■ PROBLEM DESCRIPTION
Using the issue thread on long cache IDs in cache collectors, answer these:
(a) Above how many characters would the lock name be hashed under the proposed resolution?
(b) From what level to what level did the priority change?
(c) What is the number of the issue titled "Error handler swallows catchable fatal errors"?

■ DOCUMENT EXCERPT
________________

Problem/Motivation

When you have a cache collector that has very long cache ID then the lock acquire can fail with an exception.

It was actually a weird migration of user roles that caused this for us, but if you have long user role machine names and a user has many roles then this could happen with the LocaleLookup.

Proposed resolution

Hash the lock name if it's > 255 characters. Or is the cache collector implementation responsible for generating a cache ID that's shorter? we actually allow cache ID's that are longer now and they're automatically hashed.

Remaining tasks

User interface changes

API changes

Support from Acquia helps fund testing for Drupal Acquia logo

Comments

Berdir’s picture

Note: Until #2501183: LocaleLookup cache ID is using numeric indexes of the roles field, not role ID's is fixed, you actually need 100 roles or so for a user to trigger this ;) But it will be easier after that.

alexpott’s picture

Priority: Normal » Major

I think this is a major bug given that we have no limit on cid length.

jhedstrom’s picture

We actually have a test now that is throwing this exception, but not failing. #2535774: Error handler swallows catchable fatal errors surfaces this failing.

________________

■ PROVIDED INFORMATION

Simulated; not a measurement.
{"formula": "CaMgIn6", "space_group": "P-6m2", "property": "orbital make-up of the electronic states", "method": {"name": "r²SCAN, with Löwdin's projections of the states", "program": "our DFT code", "known_error": "In our tests on 61 crystals, our DFT code and VASP agreed within 0.05 eV on a centre and 1 point on a share nine times in ten, but another choice of orbitals often changes a share by 10 to 60% of itself, and typically moves a centre by 0.1 eV, or by 0.3 for an early metal's d and 0.7 for a metal's p."}, "notes": ["Our DFT code projects the states on free atoms' orbitals, made orthogonal by Löwdin's method, and our own script averages over energy, so counts and shares are approximate.", "A shell's centre is the mean energy of the middle 80% of its filled states, over all its element's atoms, and its marks are the means around their 10% and 90% points. Its count includes its share of the bonds, so a formally empty shell has one too.", "Energies are from the Fermi level, and states are counted down to −17 eV. A shell may have gaps between its marks, so its centre is a mean and needn't be a level. Weight in a distant band can pull a mark far out, and the centre too.", "Densities of states are of both spins, and are converged to about 5%, except beside narrow peaks and in dips. Those at the Fermi level are averaged over about 0.1 eV, so beside a steep edge they take in its tail.", "The rest of the states lies in shells that aren't named, such as most elements' outer s, or in no orbital, as between the atoms. Most metals' empty p shells aren't projected on, so their neighbours' counts and shares take in part of that weight.", "The empty d shell of Ca is projected on for the shares, and not for the counts.", "The d shell of Ca is wide enough to take in part of the neighbours' states, so its weight at the Fermi level can be too high.", "These states are calculated without spin–orbit coupling, which would split In 5p."], "caution": "The crystal's structure or ground state is in some doubt; see the notes after the results.", "values": {"filled_shells": {"In 5s": {"electrons_per_atom": 1.3, "centre_eV": -4.97, "lower_mark_eV": -8.3, "upper_mark_eV": -1.2}, "In 5p": {"electrons_per_atom": 2.1, "centre_eV": -3.11, "lower_mark_eV": -7.2, "upper_mark_eV": -0.5}}, "states_at_the_fermi_level_per_eV_per_atom": 0.45, "mean_states_per_eV_per_atom_in_ranges_from_the_fermi_level": {"−1.5 to 0 eV": 0.43, "−0.3 to 0 eV": 0.43, "0 to 0.3 eV": 0.48, "0 to 1.5 eV": 0.47}, "shares_at_the_fermi_level_percent": {"In 5p": 61, "In 5s": 18, "Ca 3d": 12, "the rest": 8}, "states_at_the_fermi_level_per_eV_per_atom_of_its_element": {"Ca 3d": 0.43, "In 5s": 0.11, "In 5p": 0.37}}, "structure": {"cell": {"a": 6.561, "c": 5.413}, "sites": [["Ca", "1a", 0, 0, 0], ["Mg", "1d", "1/3", "2/3", 0.5], ["In", "3j", 0.499, 0.501, 0], ["In", "3k", 0.8278, 0.1722, 0.5]], "relaxed_in": "r²SCAN", "starting_structure": "a calculated one from the Alexandria database"}, "ground_state": {"method": "r²SCAN", "program": "our DFT code", "energy_above_hull_meV_per_atom": 62, "magnetic_order": "none"}, "notes_on_the_results": {"notes": ["Within 1.5 eV of the Fermi level the density of states, per eV and atom and averaged over about 0.1 eV, is highest (0.61) at +1.45 eV. Within 1.5 eV of the Fermi level it is lowest (0.38) at +0.65 eV.", "The remaining notes are on the crystal's structure and ground state.", "Another structure of this formula, one from Alexandria in space group P4/mmm, lies 28 meV per atom below the crystal."]}, "run_times": {"this_property": ["Our DFT code, r²SCAN single point with density of states, 2 runs (8 atoms, 252 k-points, 12×12×12 k-mesh for the density of states): 92 to 93 s each on 4 vCPUs (Intel Xeon).", "Of these, the runs added for the analysis of the shells (methods run: r²SCAN) used 6.1 vCPU-minutes.", "Of these, the runs added for the analysis of the Fermi level (methods run: r²SCAN) used 6.2 vCPU-minutes.", "A calculation may also rest on runs that weren't added for it."]}}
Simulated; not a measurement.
{"formula": "NaCaNpCl6", "space_group": "P-31c", "property": "electric field gradients and quadrupole couplings", "method": {"name": "r²SCAN+U (U = 1 eV on Np)", "program": "dft", "known_error": "In our tests on 74 crystals, none a known magnet or with a U, 83 quadrupole couplings lay typically 10% from the measured ones, but small ones can be far off, and in four salts with nearly degenerate d orbitals Fe's Mössbauer splittings were mostly 1.6 to 3 times too large."}, "notes": ["The gradients are for atoms at rest. Vzz is the tensor's principal value of largest size. A coupling is the size of eQVzz/h, for the isotope's tabulated quadrupole moment Q (Stone, IAEA, INDC(NDS)-0833, 2021).", "Spin–orbit coupling is left out, which can move the gradients at and beside Np. In our tests it moved some heavy elements' by next to nothing, and Bi's in Bi₂Se₃ by over half.", "The gradients are those of the magnetic state, whose order, uneven filling of the orbitals or slight distortion can give a site a gradient or an asymmetry that the structure's symmetry forbids. Where it makes a site's atoms differ, the largest is given. An NQR line leaves out the hyperfine field of that order, which would split it.", "The remaining notes are on the crystal's structure and ground state.", "The ground state's moments on neptunium are the spins alone, without the orbital moments that spin–orbit coupling brings. The real moments on neptunium, and their order, may be quite different, or they may vanish.", "With spin–orbit coupling a gap in r²SCAN+U is usually too narrow, so it needn't be nearer the real one than the gap without.", "r²SCAN+U can choose the wrong magnetic order, or give one to a crystal that really has none."], "caution": "The crystal's structure or ground state is in some doubt; see the notes after the results.", "structure": {"cell": {"a": 7.092, "c": 12.013}, "sites": [["Na", "2b", 0, 0, 0], ["Ca", "2c", "1/3", "2/3", 0.25], ["Np", "2d", "2/3", "1/3", 0.25], ["Cl", "12i", -0.0032, 0.3422, 0.6282]], "relaxed_in": "r²SCAN+U (U = 1 eV on Np)", "starting_structure": "a calculated one from the Alexandria database"}, "values": {"sites": {"Na": {"Vzz_1e21_V_per_m2": 0.107, "asymmetry": 0.0, "isotope": "23Na", "quadrupole_coupling_size_MHz": 0.27, "highest_NQR_line_MHz": 0.135}, "Ca": {"Vzz_1e21_V_per_m2": 0.81, "asymmetry": 0.0, "isotope": "43Ca", "quadrupole_coupling_size_MHz": 0.801, "highest_NQR_line_MHz": 0.172}, "Np": {"Vzz_1e21_V_per_m2": null}, "Cl": {"Vzz_1e21_V_per_m2": -4.15, "asymmetry": 0.42, "Vzz_axis": "at 83° to its shortest bond (to Ca)", "isotope": "35Cl", "quadrupole_coupling_size_MHz": 8.2, "highest_NQR_line_MHz": 4.22}}}, "ground_state": {"method": "r²SCAN+U", "program": "dft", "energy_above_hull_meV_per_atom": 48, "magnetic_order": "ferromagnetic", "kind_of_order_is_decided_in_this_method": false}, "notes_on_the_results": {"notes": ["In 10²¹ V/m², Vzz comes out as +18.3 (asymmetry 0.00) at Np. That isn't given as a value, since the f shell may be partly filled, and this calculation can't be relied on for which of its orbitals are filled.", "By Löwdin's projections, Cl's p orbital along the axis of Vzz holds 1.89 electrons, and the two across it 1.82 each on average. These counts move charge from anions to cations, so they compare only between sites with like neighbours, and to about 0.03 electron. In our tests an imbalance of under 0.2 electron followed the gradient poorly.", "The remaining notes are on the crystal's structure and ground state.", "The magnetic order is undecided, since the lowest states are too close to rank with confidence. The spins lie 7.1 Å or more apart and hardly couple, so they would be paramagnetic at all but the lowest temperatures.", "The electrons with a U may settle in several states, and this is the lowest that a search found in this cell."]}, "run_times": {"this_property": ["r²SCAN+U single point with electric field gradients (18 atoms, 75 k-points, spin-polarised): 31 s on 16 vCPUs (Intel Xeon).", "r²SCAN+U single point (18 atoms, 75 k-points, spin-polarised): 37 s on 16 vCPUs (Intel Xeon).", "Together these used 18 vCPU-minutes."]}}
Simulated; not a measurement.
{"material": "amorphous As₂₆Si₂₀S₅₄", "family": "chalcogenide glasses", "design": {"Ge": 0, "As": 26, "Sb": 0, "Si": 20, "Ga": 0, "chalcogens": {"S": 100}}, "nominal_atomic_percent": {"As": 26, "Si": 20, "S": 54.0}, "method": "One small cell of this glass, which a learned potential quenched from the melt. r²SCAN-D3 in the DFT code relaxed the atoms without spin, in a cell whose volume the potential had set, and HSE06 was run on the result. A gap lies between a cell's highest filled and lowest empty levels at Γ. The gap without tail states leaves about four orbitals per hundred atoms out of each band. The formation energy is from the elements' crystals, with no correction. The quench is many orders of magnitude faster than any real melt's, and the glass has no hydrogen or pores, so a deposited film may be denser or lighter. This composition may crystallise or unmix when it is really melted. In tests r²SCAN-D3 lowered the potential's resting cells by 20 to 75 meV/atom, so the potential's structures are approximate.", "check_against_measurements": "None of these values has been checked against measurements.", "atoms_in_the_cell": {"As": 20, "S": 42, "Si": 16}, "shows_crystalline_order": false, "formation_energy_ev_per_atom": -0.395, "r2scan_gap_ev": 1.777, "r2scan_gap_without_tail_states_ev": 2.425, "hse06_gap_ev": 2.272, "hse06_gap_without_tail_states_ev": 3.01, "relaxation": {"converged": true, "steps": 10, "energy_change_ev": -1.14, "largest_force_left_ev_per_angstrom": 0.05}, "structure_from_the_learned_potential": {"cubic_cell_side_angstrom": 13.275, "positions_angstrom": {"As": [[1.862, 7.895, 5.582], [9.864, 1.049, 5.604], [0.465, 9.684, 6.658], [3.298, 2.953, 3.792], [7.645, 1.616, 6.5], [6.747, 13.271, 4.717], [9.88, 11.862, 6.182], [5.326, 5.072, 1.422], [8.066, 4.045, 7.669], [5.405, 7.32, 2.592], [10.006, 11.399, 3.73], [5.646, 5.399, 12.251], [4.498, 1.329, 2.339], [8.857, 0.311, 3.454], [3.413, 13.023, 4.027], [0.741, 6.856, 12.792], [7.636, 12.981, 8.317], [3.22, 8.188, 1.705], [1.252, 8.618, 3.243], [7.425, 11.522, 6.321]], "S": [[4.657, 9.998, 8.473], [0.298, 6.324, 6.128], [5.667, 3.105, 12.36], [5.474, 0.174, 8.758], [1.16, 9.095, 8.741], [3.104, 4.674, 0.885], [0.211, 2.743, 1.632], [7.643, 0.55, 11.504], [1.204, 13.166, 3.43], [7.424, 4.261, 4.022], [10.909, 0.122, 13.02], [12.645, 3.544, 12.041], [8.285, 9.935, 3.393], [10.334, 5.023, 9.889], [8.499, 10.839, 13.083], [11.141, 8.478, 4.745], [0.052, 3.605, 8.906], [10.266, 3.421, 2.558], [1.552, 6.152, 10.786], [2.631, 12.082, 9.917], [11.817, 7.173, 12.416], [11.414, 10.434, 10.984], [2.026, 11.34, 6.487], [8.187, 10.848, 9.6], [12.651, 5.871, 2.823], [4.713, 6.412, 4.53], [2.908, 10.076, 2.861], [13.049, 2.845, 4.842], [2.702, 2.859, 10.945], [3.453, 1.49, 5.502], [5.473, 11.341, 11.691], [11.662, 10.275, 0.93], [7.314, 3.335, 9.678], [10.647, 1.478, 9.764], [9.385, 3.055, 12.612], [10.485, 5.187, 5.49], [7.846, 7.523, 5.777], [6.055, 4.879, 7.078], [1.166, 9.068, 12.419], [9.158, 6.737, 2.49], [3.15, 1.137, 0.538], [7.863, 5.937, 12.049]], "Si": [[7.569, 11.695, 11.382], [11.644, 3.347, 10.156], [0.982, 4.104, 10.773], [4.715, 11.722, 9.738], [8.679, 4.274, 11.018], [2.602, 10.603, 8.393], [9.661, 1.181, 11.652], [9.101, 8.107, 4.123], [12.31, 3.767, 3.055], [11.988, 6.518, 4.749], [3.604, 3.004, 12.886], [12.348, 9.221, 12.488], [1.131, 1.999, 3.407], [6.61, 5.82, 5.274], [9.386, 4.976, 3.672], [10.553, 11.305, 12.718]]}}, "structure_relaxed_by_dft": {"cubic_cell_side_angstrom": 13.275, "positions_angstrom": {"As": [[1.938, 8.302, 5.365], [9.912, 0.987, 5.81], [0.511, 10.13, 6.366], [3.326, 3.229, 3.865], [7.666, 1.38, 6.772], [6.735, 13.223, 4.998], [9.918, 11.806, 6.414], [5.528, 5.368, 1.243], [7.881, 3.841, 7.394], [5.386, 7.564, 2.446], [10.091, 11.565, 3.943], [5.685, 5.505, 12.028], [4.685, 1.639, 2.524], [8.771, 0.375, 3.664], [3.661, 13.243, 4.132], [0.464, 6.673, 12.548], [7.583, 12.653, 8.644], [3.239, 8.297, 1.466], [1.322, 8.75, 2.959], [7.503, 11.377, 6.493]], "S": [[4.36, 9.694, 8.859], [0.518, 6.62, 6.015], [5.746, 3.233, 12.362], [5.346, 13.104, 8.928], [0.785, 9.283, 8.474], [3.297, 4.847, 0.812], [0.386, 2.825, 1.571], [7.568, 0.283, 11.654], [1.438, 0.051, 3.536], [7.616, 4.257, 4.151], [10.714, 0.077, 0.005], [12.495, 3.524, 12.009], [8.44, 10.062, 3.447], [10.32, 4.701, 9.54], [8.454, 10.545, 13.233], [11.226, 8.571, 4.723], [0.068, 3.145, 8.892], [10.392, 3.512, 2.41], [1.282, 5.987, 10.533], [2.49, 11.968, 10.23], [11.539, 7.194, 12.217], [11.318, 10.59, 11.056], [2.182, 11.623, 6.727], [7.85, 10.533, 9.762], [12.783, 6.01, 2.744], [4.821, 6.49, 4.354], [2.874, 10.297, 2.435], [13.076, 2.995, 4.752], [2.632, 2.718, 11.065], [3.734, 1.742, 5.56], [5.318, 11.162, 12.034], [11.647, 10.159, 0.987], [7.205, 3.167, 9.462], [10.654, 1.157, 9.913], [9.183, 3.022, 12.457], [10.679, 5.238, 5.426], [7.988, 7.509, 5.74], [5.955, 4.965, 6.97], [1.024, 8.877, 12.271], [9.226, 6.803, 2.465], [3.414, 1.26, 0.672], [7.901, 5.947, 11.633]], "Si": [[7.404, 11.403, 11.6], [11.601, 3.084, 10.118], [0.897, 3.901, 10.729], [4.567, 11.465, 10.046], [8.618, 4.163, 10.718], [2.44, 10.607, 8.589], [9.545, 1.039, 11.761], [9.206, 8.186, 4.084], [12.436, 3.888, 2.931], [12.14, 6.622, 4.699], [3.696, 3.083, 12.902], [12.201, 9.199, 12.414], [1.264, 2.151, 3.416], [6.674, 5.903, 5.199], [9.526, 5.022, 3.621], [10.448, 11.256, 12.895]]}}, "run_times": ["a learned potential's quench at 0.5 K/ps in LAMMPS, 4 melts to a run, 4 runs (400 atoms): 6,950 to 7,787 s each on 4 vCPUs (AMD EPYC).", "a learned potential's quench of 6 small cells in LAMMPS (78 atoms): 305 s on 4 vCPUs (AMD EPYC).", "r²SCAN-D3 relaxation, 6 runs (77 to 82 atoms): 52 to 252 s each on 16 vCPUs (AMD EPYC).", "r²SCAN-D3 single point, 6 runs (77 to 82 atoms): 6 to 16 s each on 16 vCPUs (AMD EPYC, Intel Xeon).", "HSE06 single point, 6 runs (77 to 82 atoms): 18 to 36 s each on 16 vCPUs (AMD EPYC)."]}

________________

■ YOUR SOLUTION
(a) 255 characters
(b) From Normal to Major
(c) #2535774